Two of the preparations, 501 and 500, involve stirring quartz and manure respectively into water in a way that creates a vortex in the water, reversing direction intermittently throughout one hour. The mixture is highly dilute, and often described as "homeopathic" in dosage.
Some other formulas include those injected into compost. One consists of dried chamomile flowers stuffed into intestines (natural sausage casings) and buried underground for six months. A yarrow compost preparation consists of dried yarrow blossoms stuffed into the bladder of a deer, hung from a tree for six months then buried underground for another six months. Oak bark preparation, also used in compost, must be placed in the skull of a domesticated horned animal and buried for six months before it is used.

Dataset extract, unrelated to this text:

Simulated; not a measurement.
{"formula": "Sr2GeO4", "space_group": "Fddd", "property": "refractive index and optical absorption", "method": {"name": "r²SCAN by independent particles, moved to HSE06's gap, without excitons, local fields, phonons or spin–orbit coupling", "program": "dft", "known_error": "In our tests on 54 crystals with direct gaps over 1.2 eV, it missed the refractive index measured below the gap by 3% on average, while Abbe numbers were about a quarter too high, and absorption near the edge was often only half the measured."}, "notes": ["The remaining notes are on the crystal's structure and ground state.", "The gap in r²SCAN is typically 20 to 30% too narrow, by our tests."], "values": {"refractive_index_at_long_wavelengths": 1.73, "electronic_permittivity": 2.98, "refractive_index_at_589_nm": 1.75, "refractive_index_at_589_nm_by_polarisation": {"along a": 1.75, "along b": 1.76, "along c": 1.74}, "birefringence_at_long_wavelengths": 0.019, "birefringence_at_589_nm": 0.02, "abbe_number": 49, "onset_of_direct_absorption_at_1_per_μm_eV": 5.48, "onset_above_band_gap_eV": 0.25, "onset_of_direct_absorption_at_10_per_μm_eV": 6.29, "direct_absorption_at_589_nm_per_μm": 0, "efficiency_of_an_ideal_solar_cell_0.5_μm_thick_by_direct_absorption_percent": 0.0}, "structure": {"origin_choice": 2, "cell": {"a": 6.574, "b": 10.463, "c": 13.05}, "sites": [["Sr", "16f", 0.125, 0.439, 0.125], ["Ge", "8a", 0.125, 0.125, 0.125], ["O", "32h", 0.0327, 0.2689, 0.4441]], "relaxed_in": "r²SCAN", "starting_structure": "a calculated one from the Alexandria database"}, "ground_state": {"method": "r²SCAN", "program": "dft", "energy_above_hull_meV_per_atom": 22, "magnetic_order": "none"}, "notes_on_the_results": {"notes": ["Every transition is moved up by 1.06 eV, which makes the least direct gap 5.35 eV, as in HSE06. The band gap in HSE06 is 5.23 eV, and without phonons nothing is absorbed between the two.", "The transition across r²SCAN's least direct gap, at Γ, is weak: its Kane energy 2|p|²/m is 0.87 eV, as a mean over polarisations (2.6 along a, 0.00 along b and 0.00 along c). The first transition at that point whose mean Kane energy is 1 eV or more lies 0.15 eV higher.", "Some polarisation reaches 1 per μm at 5.38 eV, and at 5.54 eV all of them do, a spread of 0.15 eV. By axis, it is first reached at 5.38 eV along a, 5.54 eV along b and 5.49 eV along c.", "Up to 12 eV, the mean ε₂, smoothed, has peaks of 3.6 at 8.5 eV and 3.6 at 10.6 eV.", "The onsets share the error of HSE06's gap. In our tests on crystals other than halides to which it gave 4 to 6 eV, HSE06 missed 14 measured band gaps by 0.4 eV on average, nearly always too narrow, and 28 edges of absorption by as much, either way.", "The remaining notes are on the crystal's structure and ground state.", "The crystal lies 22 meV per atom above another structure of this formula, one from the Materials Project in space group Pna2_1."]}, "run_times": {"this_property": ["HSE06 single point with band energies (14 atoms, 3×3×3 k-mesh, bands at 6 k-points): 11 s on 16 vCPUs (AMD EPYC).", "r²SCAN single point with independent-particle optics, 2 runs (14 atoms, 105 k-points): 11 s (1 k-point for the optics, 47 empty bands) and 1.9 min (67 empty bands) on 4 vCPUs (AMD EPYC).", "Together these used 11 vCPU-minutes."]}}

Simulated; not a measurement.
{"formula": "Y2NbRh3", "space_group": "R-3m", "property": "orbital make-up of the electronic states", "method": {"name": "r²SCAN, with Löwdin's projections of the states", "program": "our DFT code", "known_error": "In our tests on 61 crystals, our DFT code and VASP agreed within 0.05 eV on a centre and 1 point on a share nine times in ten, but another choice of orbitals often changes a share by 10 to 60% of itself, and typically moves a centre by 0.1 eV, or by 0.3 for an early metal's d and 0.7 for a metal's p."}, "notes": ["Our DFT code projects the states on free atoms' orbitals, made orthogonal by Löwdin's method, and our own script averages over energy, so counts and shares are approximate.", "A shell's centre is the mean energy of the middle 80% of its filled states, over all its element's atoms, and its marks are the means around their 10% and 90% points. Its count includes its share of the bonds, so a formally empty shell has one too.", "Energies are from the Fermi level, and states are counted down to −12 eV, or −17 for Y 4d and Nb 4d. A shell may have gaps between its marks, so its centre is a mean and needn't be a level. Weight in a distant band can pull a mark far out, and the centre too.", "Densities of states are of both spins, and are converged to about 5%, except beside narrow peaks and in dips. Those at the Fermi level are averaged over about 0.1 eV, so beside a steep edge they take in its tail.", "The rest of the states lies in shells that aren't named, such as most elements' outer s, or in no orbital, as between the atoms. Most metals' empty p shells aren't projected on, so their neighbours' counts and shares take in part of that weight.", "The d shell of Y is wide enough to take in part of the neighbours' states, so its weight in the filled states and at the Fermi level can be too high."], "values": {"filled_shells": {"Y 4d": {"electrons_per_atom": 2.0, "centre_eV": -2.37, "lower_mark_eV": -4.2, "upper_mark_eV": -0.6}, "Nb 4d": {"electrons_per_atom": 4.2, "centre_eV": -2.67, "lower_mark_eV": -4.6, "upper_mark_eV": -0.5}, "Rh 4d": {"electrons_per_atom": 8.3, "centre_eV": -2.86, "lower_mark_eV": -4.3, "upper_mark_eV": -1.3}}, "states_at_the_fermi_level_per_eV_per_atom": 0.47, "mean_states_per_eV_per_atom_in_ranges_from_the_fermi_level": {"−1.5 to 0 eV": 0.74, "−0.3 to 0 eV": 0.46, "0 to 0.3 eV": 0.49, "0 to 1.5 eV": 0.74}, "shares_at_the_fermi_level_percent": {"Rh 4d": 29, "Nb 4d": 28, "Y 4d": 27, "the rest": 15}, "states_at_the_fermi_level_per_eV_per_atom_of_its_element": {"Y 4d": 0.38, "Nb 4d": 0.8, "Rh 4d": 0.28}}, "structure": {"cell": {"a": 5.662, "c": 12.102}, "sites": [["Y", "6c", 0, 0, 0.3713], ["Nb", "3a", 0, 0, 0], ["Rh", "9d", 0.5, 0, 0.5]], "relaxed_in": "r²SCAN", "starting_structure": "a guess, made by putting other elements into another crystal's structure, and relaxing or resizing it with learned potentials"}, "ground_state": {"method": "r²SCAN", "program": "our DFT code", "energy_above_hull_meV_per_atom": 0, "magnetic_order": "none"}, "notes_on_the_results": {"notes": ["Within 1.5 eV of the Fermi level the density of states, per eV and atom and averaged over about 0.1 eV, is highest (1.32) at −1.15 eV. Within 1.5 eV of the Fermi level it is lowest (0.44) at −0.30 eV."]}, "run_times": {"this_property": ["Our DFT code, r²SCAN single point with density of states (6 atoms, 8×8×8 k-mesh, 15×15×15 k-mesh for the density of states): 14 s on 16 vCPUs (AMD EPYC)."]}}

The key thing is, biodynamics can give you an edge. That's why two-Michelin-starred Manresa chef David Kinch is doing it -- it gets him out of the undistinguished scrum of chefs shopping organic at the farmer's market and into what he called "the next level" on the "voodoo side."
Read all about it, if you haven't already:
Chronicle: Digging biodynamic / Restaurateurs look beyond organic in quest to cultivate pristine produce
(Photo Courtesy anatomist on Flickr)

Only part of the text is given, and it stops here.